Young owns an information technology company, which is called Data BITS. The latter part of the company name is an acronym for Business Information Technology Solutions. She’s also the owner and publisher of “My HooD Magazine,” which highlights independent hip hop artists in communities throughout the country.

“A lot of people in my community don’t know that I’m a professor,” Young said. “They think I’m in the music industry.”

For McElrath, life is offering new beginnings. In addition to a new career in accounting at Polk State, her youngest child, Jeremiah Jackson, a state wrestling champion at Kathleen High School, will soon be moving to Colorado Springs to attend and play football at the U.S. Air Force Academy.

Here for the students

“There are so many new things happening,” she said. “I love what I’m doing. I’m very happy here. I don’t work directly with students (at Polk State), but to be able to help them has been rewarding.”

Helping students has also been a priority for Young. While college degrees are important, Young has prioritized getting her students real-world experience. She’s previously worked with companies like Florida’s Natural and Lakeland Electric to get students paid internships and job opportunities while they study.

“Once you get your degree, you’re still at the bottom of the totem pole,” Young said. “It’s really important for our students to leave with experience and not just a degree. That’s part of my mission here at Polk State.”

Another commonality shared between the two longtime friends is hair style. Although not styled the same way, both sport “Sisterlocks” – small locks of hair that are flexible and easy to style. McElrath wears them as a statement.

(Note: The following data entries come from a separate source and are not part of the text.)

YRh4Al6 (I-42m, #121) / ML-r2SCAN / plasma energy 3.30 eV
ordered Hf0.75Zr0.25O2 (11-1) surface (P1, #1) / ML-r2SCAN+rVV10 / surface energy 1.73 J/m2
bilayer PaSe3 / ML-r2SCAN+rVV10 (remark: this method failed a lab check) / energy per unit area required to separate the layers 0.341 J/m2
thallous chromate (Tl2CrO4) (C2/m, #12), (132) face / an ML model of the study of adsorption in HSE06 (starting from r2SCAN+rVV10's structures) / HSE06 adsorption energy of O 3.59 eV
CdGe2CaAs4 (I-42m, #121), diffusion of interstitial Cd, ion charge: 2, path: the easiest / ML-r2SCAN+rVV10 on a learned potential's paths / E_m 0.29 eV
Ba0.5Sr0.5Sn0.25Ge0.75O3–PbSnO3 heterointerface on SrSnO3(001) / an ML model of a dielectric-dependent hybrid + spin-orbit coupling (remark: this method failed a lab check) / ΔE_v (Ba0.5Sr0.5Sn0.25Ge0.75O3 relative to PbSnO3) -0.45 eV
LiMg15TiAu2 (P6/mmm), Au and Ti on each other's sites, charge: 0 / ML-r2SCAN / swap energy ΔE_swap for two nearby atoms 0.36 eV
KMo3O6(PO4)2 (P21/m, #11) / ML-r2SCAN+U / elastic shear modulus 26.1 GPa
amorphous zirconium scandium oxynitride (Sc/(Zr+Sc) = 0.24, N/(N+O) = 0.13) / ML-r2SCAN (remark: a learned potential made the glass) / low-frequency dielectric constant 24.9
amorphous Ge56Si44 oxide / ML-r2SCAN (remark: a learned potential made the glass) / low-frequency dielectric constant 4.71
LaNbNi3 (Pnma) / ML-r2SCAN+rVV10 / elastic shear modulus 37.3 GPa
a-ZrO2 with a crystalline Ni3Nb metal gate / ML-r2SCAN (remark: a learned potential made the glass; this method failed a lab check) / Φ_m,eff 4.04 eV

SnAs3 (Pnnm), Te on As's site; ML-HSE06 (remark: further charges may be stable); donor level (0/+1) above Ev 0.79 eV
Ta₂Pd₃S₈ (Pbam, No. 55), molybdenum-for-tantalum substitution; ML-HSE06 (remark: further charges may be stable); donor level (0/+1) above Ev 0.82 eV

# Surrogate-model predictions for real and hypothetical materials (not calculations)

Calculations on the RbZnF6 (001) surface (P-1, no. 2) with ML-r2SCAN+U+rVV10 yield a valence band maximum below the vacuum level of 8.53 eV. Calculations on amorphous In68Ta25Sn7 oxide with ML-r2SCAN+rVV10 (remark: a learned potential made the glass) yield a material density of 7.29 g/cm3. Calculations on H_i in NiO (Fm-3m, no. 225) with an ML model of the study of a defect (r2SCAN, against HSE06's band edges) (remark: further charges may be stable) yield a ΔH_f of the defect at E_F = E_VBM + E_g/2 in its most favorable growth limit of 2.51 eV. Calculations on PdTa2O6 (Immm, no. 71) with ML-r2SCAN+rVV10 yield a hole effective mass m_p* of 2.17 m0. Calculations on CaGeS2 (Pm, no. 6) with ML-r2SCAN+rVV10 yield an E_form of -1.38 eV per atom. With ML-r2SCAN with HSE06's shift, we obtain for amorphous Si69Sr16Al15 oxide (remark: a learned potential made the glass; this method failed a lab check) an estimated Tauc gap energy E_T of 6.68 eV. With ML-DFT (r2SCAN), we obtain for CH7N5O3 (P-1, no. 2) an ε_∞ of 2.64. Calculations on hungchaoite (MgB4O5(OH)4·7H2O) with ML-r2SCAN+rVV10 yield an effective mass of electrons of 0.56 m0. Calculations on InGaS3 (Cmc2_1, no. 36) with ML-r2SCAN+rVV10, quasi-harmonic to first order yield a r2SCAN-calculated average linear thermal expansivity at T = 300 K of 9.8 ×10⁻⁶ K⁻¹. Calculations on Al6CrGa3Au2 (I4/mmm, no. 139) with ML-DFT (r2SCAN) yield a bulk modulus B of 98 GPa. With ML-DFT (r2SCAN), we obtain for amorphous 50.9Lu2O3–24.6Al2O3–24.6SiO2 (mol%) (remark: a learned potential made the glass) a low-frequency dielectric constant of 11.7. Calculations on the interface of Ga0.125Al0.875Sb with In0.9375Al0.0625As0.75Sb0.25 grown on MgS0.45Se0.55(001) with ML-HSE06 with spin–orbit coupling (remark: this method failed a lab check) yield a ΔE_c (In0.9375Al0.0625As0.75Sb0.25 relative to Al0.875Ga0.125Sb) of -0.72 eV. Calculations on a dilute Si impurity in body-centered cubic Al with ML-DFT (r2SCAN) yield an E_sol relative to the pure solute element of 0.73 eV. With ML-r2SCAN+rVV10, we obtain for MgGa2GeSi4 (I-42m) an estimated energy gap of 0.70 eV. Calculations on the (010) surface of GaTaF6 (P2/c) (from the bulk band edges) with ML-DFT (r2SCAN) yield a valence band maximum below the vacuum level of 7.46 eV. Calculations on Th on K's site in K2MgPt2O6 (C2/m) with ML-hybrid DFT (HSE06) (remark: further charges may be stable) yield a (0/+) donor level above the valence band of 2.43 eV. Calculations on Ga4AsN3 (I4/mmm) with ML-DFT (r2SCAN) yield an effective mass of electrons of 0.172 m0. Calculations on the VSe2/single-layer BiOBr contact with ML-r2SCAN+rVV10 with HSE06 band edges (remark: this method failed a lab check) yield an n-type Schottky barrier height of 0.34 eV. Calculations on amorphous Zr86H14 at 2.269 g/cm³ with ML-DFT (r2SCAN) (remark: a learned potential made the glass) yield a low-frequency dielectric constant of 16.7. Calculations on Be2PdCl6 (C2/m) with ML-optB86b-vdW yield an E_form of -1.21 eV per atom. Calculations on bilayer SnTe with ML-r2SCAN+rVV10 (remark: this method failed a lab check) yield a work of separation of 0.387 J/m^2. Calculations on the interchange of one Cr atom and one Hg atom in wattersite (Hg5CrO6) (charge: 0) with ML-DFT (r2SCAN) yield a formation energy of a close antisite pair of 3.23 eV. With an ML model of a learned potential, we obtain for amorphous Ge49Te41Se10 a mass density ρ_m of 5.27 g/cm3. With an ML model of a dielectric-dependent hybrid with spin–orbit coupling, we obtain for β-Al0.75Ga1.25O3/β-Al0.5In0.25Ga1.25O3 on β-Ga2O3(−201) (remark: this method failed a lab check) a ΔE_v (β-Al0.75Ga1.25O3 relative to β-Al0.5In0.25Ga1.25O3) of -0.26 eV.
Q: What does ML-r2SCAN shifted to the HSE06 gap give for Ra2CuWO6 (space group I4/mmm)?
A: The onset of direct absorption at 1 per μm is 3.6 eV.

Q: What does ML-r2SCAN+rVV10 shifted to the HSE06 gap give for Sr3Ca17ZnBi14 (space group P-1)?
A: The onset of direct absorption at 1 per μm is 1.2 eV.

Q: What does ML-r2SCAN+rVV10 shifted to the HSE06 gap give for Cs2AgPS4 (space group Fddd)?
A: The onset of direct absorption at 1 per μm is 3.8 eV.

Q: What does ML-r2SCAN+rVV10 shifted to the HSE06 gap give for Cs4K3Na2In2As5 (space group P-1)?
A: The onset of direct absorption at 1 per μm is 1.4 eV.

Q: What does ML-r2SCAN+rVV10 shifted to the HSE06 gap give for Ba(TaS3)(SH) (space group P2_1/c)?
A: The onset of direct absorption at 1 per μm is 3.0 eV.

Q: What does ML-r2SCAN+U shifted to the HSE06 gap give for CUBICON-type Na3VP3O9N?
A: The onset of direct absorption at 1 per μm is 3.8 eV.

Task: estimate the ML-r2SCAN+rVV10 shifted to the HSE06 gap result for K2OsCl5F (space group I4mm).
Answer: onset of direct absorption at 1 per μm 2.8 eV

Task: estimate the ML-r2SCAN+rVV10 shifted to the HSE06 gap result for RbMgPbCl6 (space group C2/m).
Answer: onset of direct absorption at 1 per μm 1.6 eV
Estimates, from a fitted model

For each compound: ML-estimated elastic modulus [GPa]; ML-estimated bulk modulus [GPa]; ML-estimated volume per atom [Å³]
Te₀.₀₈Ta₀.₉₂: 193, 180, 18.6
FeLu: 106, 88, 18.7
Mg₂.₉₈Y₀.₀₂Sb₂: 40.2, 38.6, 26
Fe₀.₉₈₃Co₀.₂₀₀₇Ni₁.₈₀₆₃Mn₀.₀₀₉: 205, 181, 11.4
Ba₀.₀₁Na₀.₉₉: 4.67, 6.5, 40
Fm-3m Ti0.6V0.4C: 476, 255, 9.9
DyPSe₄: 41.6, 35.7, 26
P63/mmc Ta0.33Fe0.335Al0.3015Ge0.0335: 258, 203, 14.2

# Learned estimates of DFT results for possibly hypothetical materials (not first-principles results)

When the interface of Hg0.375Zn0.625S0.25Te0.75 with CdxMg1−xS (x = 0.25), (001) orientation, at the in-plane lattice constant of GaAs is calculated with ML-HSE06+SOC (remark: this method failed a lab check), the valence band offset ΔEv (positive if lower in Cd0.25Mg0.75S) is 2.32 eV.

“There’s always been social pressure on Black women, men and children to not wear their natural hair in the workplace, school, etc.,” she said. “It’s an effort for solidarity and to encourage Black women that it’s OK to wear your natural hair.”

From career choices to parenting to faith, McElrath has long been a source of advice and wisdom for her best friend. McElrath, however, has contemplated following in Young’s footsteps in other areas. She has thought about becoming a professor one day and also trying her hand at entrepreneurship.

McElrath’s daughter, Miracle, owns a shop called “My Wet Dog” in South Carolina which specializes in organic pet shampoo and treats. The owner of a cat named Thomas Gray, McElrath has thought about creating a cat café with treats for other cat owners.

“She’s a good career person, she’s a good community person, she’s a good mother,” Young said of her friend. “I don’t think there’s anything she can’t do.”

Despite being close for more than three decades, it’s been rare for McElrath and Young to be part of the same organization. One of the few instances was in high school when both were members of Upward Bound, an organization that provides students with academic help, professional mentoring, and the chance to visit college campuses. Upward Bound is funded by the U.S. Department of Education and currently offered at Polk State. Due to an incident, however, McElrath could not continue the program.

“She didn’t do anything bad,” Young said. “That was one of the bad things, because she got me into Upward Bound and she couldn’t finish the program with me.”

McElrath and Young are part of the same organization once again at Polk State College. Young works on the Lakeland Campus while McElrath works on the Winter Haven Campus. Still, Young said she’s happy they’re part of the same team.

“When Polk State sees talent, they grab it,” she said. “You’re not always going to find a workplace that cares about their people the way they do here.”

“It’s the camaraderie that keeps us together,” McElrath said.